Thinking about how a lot of the social justice work so many of my friends do isn’t so far from the moral work that church leaders do. I’m particularly thinking of the ministers who came to the Village meeting on Tuesday to speak out in support of refusing collaboration with ICE officials and protecting our immigrant neighbors from the fear of registries and deportation. You could tell from the rhetoric they fell into during their three-minute speech that they were faith leaders; they spoke differently than the rest of the speakers — I wish I’d taken notes, but there was a repetition of “we believe this, we ask this, we support this…”
All of which makes me wonder a little whether the social justice movement couldn’t take some cues from the faith leaders. Because even if you don’t believe in an actual God, as many of us don’t, churches have, for a long time, been making the moral arguments of the community, asking people to live their lives by a higher standard.
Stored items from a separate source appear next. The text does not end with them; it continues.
["O", 0.8675, 0.33, 0.755], ["B", 0.9372, 0.9275, 0.8946], ["O", 0.7548, 0.3217, 0.8528], ["O", 0.3187, 0.986, 0.5984], ["B", 0.2532, 0.3476, 0.8489], ["O", 0.9925, 0.0134, 0.4835], ["Dy", 0.8029, 0.1574, 0.7175], ["B", 0.8131, 0.2216, 0.8493], ["B", 0.1528, 0.1477, 0.8506], ["O", 0.6647, 0.3953, 0.638], ["O", 0.3722, 0.0107, 0.8778], ["Dy", 0.1998, 0.8738, 0.878], ["B", 0.8292, 0.0176, 0.6443], ["B", 0.6042, 0.6585, 0.8738], ["O", 0.1436, 0.2145, 0.5581], ["O", 0.298, 0.8379, 0.4643], ["O", 0.2174, 0.2338, 0.4866], ["O", 0.8181, 0.9092, 0.9015], ["O", 0.8567, 0.8633, 0.442], ["B", 0.5452, 0.641, 0.582], ["B", 0.6566, 0.8933, 0.6143], ["Dy", 0.3224, 0.8012, 0.6344], ["B", 0.6914, 0.8754, 0.6896], ["O", 0.242, 0.5867, 0.9663], ["O", 0.4807, 0.169, 0.7492], ["B", 0.5532, 0.2461, 0.7752], ["O", 0.5308, 0.5401, 0.6734], ["O", 0.632, 0.1059, 0.4556], ["B", 0.0849, 0.4894, 0.8708], ["B", 0.2351, 0.1891, 0.5274], ["O", 0.9087, 0.6957, 0.779], ["B", 0.682, 0.9732, 0.7966], ["O", 0.3733, 0.3826, 0.985], ["O", 0.5712, 0.5484, 0.4703], ["O", 0.7328, 0.9956, 0.6109], ["O", 0.9778, 0.5443, 0.8582], ["O", 0.5371, 0.2408, 0.9514], ["Dy", 0.6441, 0.2053, 0.617], ["B", 0.592, 0.1198, 0.9379], ["Dy", 0.8592, 0.6903, 0.8943], ["O", 0.508, 0.7492, 0.8564], ["B", 0.6163, 0.5067, 0.6408], ["O", 0.7848, 0.9625, 0.6855], ["O", 0.1397, 0.0353, 0.8332], ["O", 0.1057, 0.6166, 0.7616], ["O", 0.5126, 0.2526, 0.8154], ["B", 0.4928, 0.1362, 0.7052], ["O", 0.7444, 0.8777, 0.8171], ["O", 0.3894, 0.091, 0.6869], ["O", 0.6005, 0.1525, 0.6851], ["O", 0.3352, 0.124, 0.5383], ["O", 0.1313, 0.6386, 0.4497], ["O", 0.5146, 0.0679, 0.5756], ["Dy", 0.9558, 0.496, 0.7895], ["B", 0.388, 0.3652, 0.6342], ["Dy", 0.6872, 0.6952, 0.7787], ["O", 0.5627, 0.9893, 0.8101], ["O", 0.6922, 0.0764, 0.9644], ["O", 0.0129, 0.195, 0.9558], ["O", 0.1035, 0.1916, 0.8882], ["O", 0.2381, 0.226, 0.831], ["O", 0.6174, 0.8517, 0.6533], ["O", 0.5967, 0.6245, 0.5412], ["B", 0.9818, 0.4867, 0.5205], ["O", 0.3409, 0.649, 0.6881], ["B", 0.4076, 0.5545, 0.6733], ["O", 0.309, 0.8912, 0.7], ["Dy", 0.6239, 0.9304, 0.8803], ["Dy", 0.279, 0.748, 0.7488], ["B", 0.4356, 0.7563, 0.8196], ["Dy", 0.798, 0.7103, 0.5615], ["B", 0.4152, 0.8302, 0.4802], ["O", 0.6301, 0.8381, 0.5766], ["O", 0.8579, 0.8916, 0.9891], ["O", 0.2178, 0.6956, 0.9008], ["B", 0.5744, 0.6568, 0.4972], ["O", 0.0521, 0.9613, 0.5527], ["O", 0.1647, 0.0636, 0.6843], ["O", 0.4869, 0.9398, 0.4806], ["O", 0.1309, 0.4963, 0.911], ["B", 0.6152, 0.6176, 0.9379], ["O", 0.0829, 0.8315, 0.7687], ["O", 0.2398, 0.0536, 0.7486], ["O", 0.5608, 0.5527, 0.8996], ["O", 0.7226, 0.1844, 0.5466], ["B", 0.8166, 0.2288, 0.5232], ["O", 0.6539, 0.3003, 0.7558]]}, "structure_after_r2scan": {"lattice_angstrom": [[10.88, 0.0, 0.0], [0.0, 10.88, 0.0], [0.0, 0.0, 31.156]], "sites_fractional": [["Si", 0.9651, 0.9697, 0.4349], ["Si", 0.2807, 0.2836, 0.4413], ["Si", 0.0369, 0.5319, 0.4356], ["Si", 0.2329, 0.7414, 0.4313], ["Si", 0.527, 0.0162, 0.4349], ["Si", 0.7327, 0.2196, 0.4376], ["Si", 0.4893, 0.4841, 0.4363], ["Si", 0.7551, 0.7617, 0.4362], ["Si", 0.1341, 0.3789, 0.3947], ["Si", 0.3751, 0.1288, 0.3978], ["Si", 0.1169, 0.8765, 0.3914], ["Si", 0.377, 0.6235, 0.3932], ["Si", 0.6248, 0.3671, 0.3951], ["Si", 0.8738, 0.1223, 0.3926], ["Si", 0.6235, 0.8724, 0.3905], ["Si", 0.8732, 0.6204, 0.3959], ["Si", 0.0028, 0.2522, 0.351], ["Si", 0.2502, 0.0025, 0.351], ["Si", 0.9941, 0.7467, 0.349], ["Si", 0.2529, 0.5007, 0.3485], ["Si", 0.4992, 0.2473, 0.3499], ["Si", 0.75, 0.9997, 0.3479], ["Si", 0.4971, 0.7481, 0.3485], ["Si", 0.75, 0.4955, 0.351], ["Si", 0.125, 0.125, 0.3055], ["Si", 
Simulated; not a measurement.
{"formula": "HfNb3Ru4", "space_group": "Pmmm", "property": "orbital make-up of the electronic states", "method": {"name": "r²SCAN, with Löwdin's projections of the states", "program": "our DFT code", "known_error": "In our tests on 61 crystals, our DFT code and VASP agreed within 0.05 eV on a centre and 1 point on a share nine times in ten, but another choice of orbitals often changes a share by 10 to 60% of itself, and typically moves a centre by 0.1 eV, or by 0.3 for an early metal's d and 0.7 for a metal's p."}, "notes": ["Our DFT code projects the states on free atoms' orbitals, made orthogonal by Löwdin's method, and our own script averages over energy, so counts and shares are approximate.", "A shell's centre is the mean energy of the middle 80% of its filled states, over all its element's atoms, and its marks are the means around their 10% and 90% points. Its count includes its share of the bonds, so a formally empty shell has one too.", "Energies are from the Fermi level, and states are counted down to −12 eV, or −17 for Hf 5d and Nb 4d. A shell may have gaps between its marks, so its centre is a mean and needn't be a level. Weight in a distant band can pull a mark far out, and the centre too.", "Densities of states are of both spins, and are converged to about 5%, except beside narrow peaks and in dips. Those at the Fermi level are averaged over about 0.1 eV, so beside a steep edge they take in its tail.", "The rest of the states lies in shells that aren't named, such as most elements' outer s, or in no orbital, as between the atoms. Most metals' empty p shells aren't projected on, so their neighbours' counts and shares take in part of that weight.", "These states are calculated without spin–orbit coupling, which would split Hf 5d.", "The remaining notes are on the crystal's structure and ground state.", "The magnetic orders were compared without spin–orbit coupling, which is strong on Ru, and can change which is lowest.", "r²SCAN can give a metal moments that are too large, or that the real one lacks, and can choose the wrong order."], "values": {"filled_shells": {"Hf 5d": {"electrons_per_atom": 2.9, "centre_eV": -3.49, "lower_mark_eV": -5.2, "upper_mark_eV": -1.5}, "Nb 4d": {"electrons_per_atom": 4.0, "centre_eV": -3.36, "lower_mark_eV": -5.2, "upper_mark_eV": -0.7}, "Ru 4d": {"electrons_per_atom": 7.3, "centre_eV": -3.38, "lower_mark_eV": -5.0, "upper_mark_eV": -1.6}}, "states_at_the_fermi_level_per_eV_per_atom": 0.98, "mean_states_per_eV_per_atom_in_ranges_from_the_fermi_level": {"−1.5 to 0 eV": 0.41, "−0.3 to 0 eV": 0.76, "0 to 0.3 eV": 1.12, "0 to 1.5 eV": 1.41}, "shares_at_the_fermi_level_percent": {"Nb 4d": 50, "Ru 4d": 40, "Hf 5d": 3, "the rest": 7}, "states_at_the_fermi_level_per_eV_per_atom_of_its_element": {"Hf 5d": 0.26, "Nb 4d": 1.31, "Ru 4d": 0.79}}, "structure": {"cell": {"a": 3.158, "b": 4.505, "c": 9.032}, "sites": [["Hf", "1a", 0, 0, 0], ["Nb", "1c", 0, 0, 0.5], ["Nb", "2r", 0, 0.5, 0.2572], ["Ru", "1f", 0.5, 0.5, 0], ["Ru", "1h", 0.5, 0.5, 0.5], ["Ru", "2s", 0.5, 0, 0.2479]], "relaxed_in": "r²SCAN", "starting_structure": "a calculated one from the Alexandria database"}, "ground_state": {"method": "r²SCAN", "program": "our DFT code", "energy_above_hull_meV_per_atom": 80, "magnetic_order": "ferromagnetic"}, "notes_on_the_results": {"notes": ["Within 1.5 eV of the Fermi level the density of states, per eV and atom and averaged over about 0.1 eV, is highest (1.70) at +0.60 eV. Within 1.5 eV of the Fermi level it is lowest (0.29) at −0.65 eV."]}, "run_times": {"this_property": ["Our DFT code, r²SCAN single point with density of states (8 atoms, 352 k-points, 2,520-point k-mesh for the density of states, spin-polarised): 64 s on 16 vCPUs (AMD EPYC)."]}}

"From both sites the guest relaxed to within 1 Å of one place, so it makes no hop between them."}, {"member": "Ti", "note": "Its record lists a doubt.", "r²SCAN": 0.69, "PBEsol": 0.85, "RPBE": 0.76}, {"member": "V", "r²SCAN": 0.62, "PBEsol": 0.82, "RPBE": 0.7}, {"member": "Cr", "note": "Its record lists a doubt."}, {"member": "Mn"}, {"member": "Fe", "note": "Its record lists a doubt."}, {"member": "Co", "note": "Its record lists a doubt."}, {"member": "Ni", "note": "Its record lists a doubt."}, {"member": "Cu", "note": "From both sites the guest relaxed to within 1 Å of one place, so it makes no hop between them."}, {"member": "Zn", "note": "From both sites the guest relaxed to within 1 Å of one place, so it makes no hop between them."}, {"member": "Ga", "note": "From both sites the guest relaxed to within 1 Å of one place, so it makes no hop between them."}, {"member": "Ge", "note": "Its record lists a doubt.", "r²SCAN": 1.14, "PBEsol": 0.7, "RPBE": 1.02}, {"member": "Y", "r²SCAN": 0.11, "PBEsol": 0.1, "RPBE": 0.16}, {"member": "Zr", "r²SCAN": 0.69, "PBEsol": 0.83, "RPBE": 0.79}, {"member": "Nb", "r²SCAN": 1.14, "PBEsol": 1.34, "RPBE": 1.22}, {"member": "Mo", "r²SCAN": 1.23, "PBEsol": 1.25, "RPBE": 1.27}, {"member": "Ru", "note": "Its record lists a doubt.", "r²SCAN": 0.74, "PBEsol": 0.92, "RPBE": 0.93}, {"member": "Rh", "note": "Its record lists a doubt.", "r²SCAN": 1.69, "PBEsol": 1.64, "RPBE": 1.61}, {"member": "Pd", "note": "Its record lists a doubt.", "r²SCAN": 0.06, "PBEsol": 0.1, "RPBE": 0.13}, {"member": "Ag", "note": "From both sites the guest relaxed to within 1 Å of one place, so it makes no hop between them."}, {"member": "In", "r²SCAN": 0.06, "PBEsol": 0.03, "RPBE": 0.09}, {"member": "Sn", "r²SCAN": 0.31, "PBEsol": 0.26, "RPBE": 0.38}, {"member": "Sb", "note": "Its record lists a doubt.", "r²SCAN": 0.44, "PBEsol": 0.07, "RPBE": 0.45}, {"member": "La", "note": "From both sites the guest relaxed to within 1 Å of one place, so it makes no hop between them."}, {"member": "Hf", "r²SCAN": 0.88, "PBEsol": 0.78, "RPBE": 0.92}, {"member": "Ta", "note": "Its record lists a doubt.", "r²SCAN": 1.47, "PBEsol": 1.18, "RPBE": 1.52}, {"member": "W", "r²SCAN": 1.4, "PBEsol": 1.37, "RPBE": 1.48}, {"member": "Re", "r²SCAN": 1.28, "PBEsol": 1.38, "RPBE": 1.45}, {"member": "Ir", "note": "Its record lists a doubt.", "r²SCAN": 1.17, "PBEsol": 1.38, "RPBE": 1.22}, {"member": "Pt", "note": "Its record lists a doubt.", "r²SCAN": 2.45, "PBEsol": 2.33, "RPBE": 2.32}, {"member": "Au", "note": "The guest hardly rests at its start, as its path rises by under 0.05 eV, on the band or in the single points."}, {"member": "Bi", "note": "From both sites the guest relaxed to within 1 Å of one place, so it makes no hop between them."}]}, {"quantity": "the energy of forming the vacancy beside the guest and making the hop, over that for the host's own atom, in eV", "methods_and_checks": ["Plane-wave PAW DFT, on paths that a learned potential proposed, in cells of 100 to 120 atoms that learned potentials quenched. The other methods are single points on them, and PBEsol's and RPBE's are scaled to their own volumes. This sort of host hasn't been checked. In metallic glasses, changes between guests in the main method's mean activation over the host's own atom missed those in measured activation energies of diffusion by 105% of their size. Sites differ, and one guest's barriers in one host scatter by a median 60% of their mean."], "members": [{"member": "Li", "note": "From both sites the guest relaxed to within 1 Å of one place, so it makes no hop between them."}, {"member": "Be", "note": "From both sites the guest relaxed to within 1 Å of one place, so it makes no hop between them."}, {"member": "B", "note": "From both sites the guest relaxed to within 1 Å of one place, so it makes no hop between them."}, {"member": "Na", "note": "The guest hardly rests at its start, as its path rises by under 0.05 eV, on the band or in the single points."}, {"member": "Mg", "note": "The guest hardly rests at its start, as its path rises by under 0.05 eV, on the band or in the single points."}, {"member": "Al", "note": "The guest's places with and without the vacancy are 2.0 Å apart, so the difference between two sites would count as binding."}, {"member": "Si", "note": "Beside the vacancy the guest led to an arrangement that is lower for the host's own atom too, and that gain would count as binding."}, {"member": "P", "note": "The guest's places with and without the vacancy are 2.2 Å apart, so the difference between two sites would count as binding."}, {"member": "K", "note": "From both sites the guest relaxed to within 1 Å of one place, so it makes no hop between them."}, {"member": "Ti", "note": "Its record lists a doubt.", "r²SCAN": -0.75, "PBEsol": -0.41, "RPBE": -0.69}, {"member": "V", "r²SCAN": -0.67, "PBEsol": -0.37, "RPBE": -0.63}, {"member": "Cr"}, {"member": "Mn"}, {"member": "Fe"}, {"member": "Co", "note": "Its record lists a doubt."}, {"member": "Ni", "note": "Its record lists a doubt."}, {"member": "Cu", "note": "From both sites the guest relaxed to within 1 Å of one place, so it makes no hop between them."}, {"member": "Zn", "note": "From both sites the guest relaxed to within 1 Å of one place, so it makes no hop between them."}, {"member": "Ga", "note": "From both sites the guest relaxed to within 1 Å of one place, so it makes no hop between them."}, {"member": "Ge", "note": "The guest's places with and without the vacancy are 2.6 Å apart, so the difference between two sites would count as binding."}, {"member": "Y", "r²SCAN": -1.61, "PBEsol": -1.53, "RPBE": -1.49}, {"member": "Zr", "r²SCAN": -0.75, "PBEsol": -0.45, "RPBE": -0.62}, {"member": "Nb", "r²SCAN": -0.17, "PBEsol": 0.15, "RPBE": -0.11}, {"member": "Mo", "r²SCAN": 0.03, "PBEsol": 0.08, "RPBE": -0.01}, {"member": "Ru", "note": "Its record lists a doubt.", "r²SCAN": -0.73, "PBEsol": -0.81, "RPBE": -0.59}, {"member": "Rh", "note": "Its record lists a doubt.", "r²SCAN": -0.32, "PBEsol": -0.44, "RPBE": -0.18}, {"member": "Pd", "note": "Its record lists a doubt.", "r²SCAN": -1.05, "PBEsol": -1.2, "RPBE": -1.04}, {"member": "Ag", "note": "From both sites the guest relaxed to within 1 Å of one place, so it makes no hop between them."}, {"member": "In", "r²SCAN": -1.94, "PBEsol": -1.99, "RPBE": -1.86}, {"member": "Sn", "r²SCAN": -1.6, "PBEsol": -1.57, "RPBE": -1.43}, {"member": "Sb", "note": "Its record lists a doubt.", "r²SCAN": -1.21, "PBEsol": -1.55, "RPBE": -1.07}, {"member": "La", "note": "From both sites the guest relaxed to within 1 Å of one place, so it makes no hop between them."}, {"member": "Hf", "r²SCAN": -0.63, "PBEsol": -0.57, "RPBE": -0.57}, {"member": "Ta", "note": "Its record lists a doubt.", "r²SCAN": 0.02, "PBEsol": -0.14, "RPBE": 0.06}, {"member": "Re", "r²SCAN": -0.02, "PBEsol": 0.0, "RPBE": 0.01}, {"member": "Ir", "note": "Its record lists a doubt.", "r²SCAN": -0.93, "PBEsol": -1.0, "RPBE": -0.89}, {"member": "Pt", "note": "Its record lists a doubt.", "r²SCAN": -0.15, "PBEsol": -0.33, "RPBE": 0.05}, {"member": "Au", "note": "The guest hardly rests at its start, as its path rises by under 0.05 eV, on the band or in the single points."}, {"member": "Bi", "note": "From both sites the guest relaxed to within 1 Å of one place, so it makes no hop between them."}]}]}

Invoking their better selves.
In my Women and Lit. class yesterday, we spent most of the time talking about how to frame conversations around tricky topic like race and gender, and how to handle it when someone calls you out for mis-stepping. Those call-outs are necessary, I think, but as someone who’s been called out in public, they’re also incredibly difficult to experience, to work through. I think many of us could use more support, and even more gentleness, as we reach for the greater good.
Sometimes, I feel that social justice conversations, however much I agree with their goals and even their fine details of nuance, can start sounding really…scolding, is the best word I can come up with. I suppose that’s part of the church tradition too, but the part that I’m less interested in preserving. A denunciation of wrongdoing, rather than an invocation of moral goodness that we should all aspire to.
Words that instead of shutting you down, lift you up.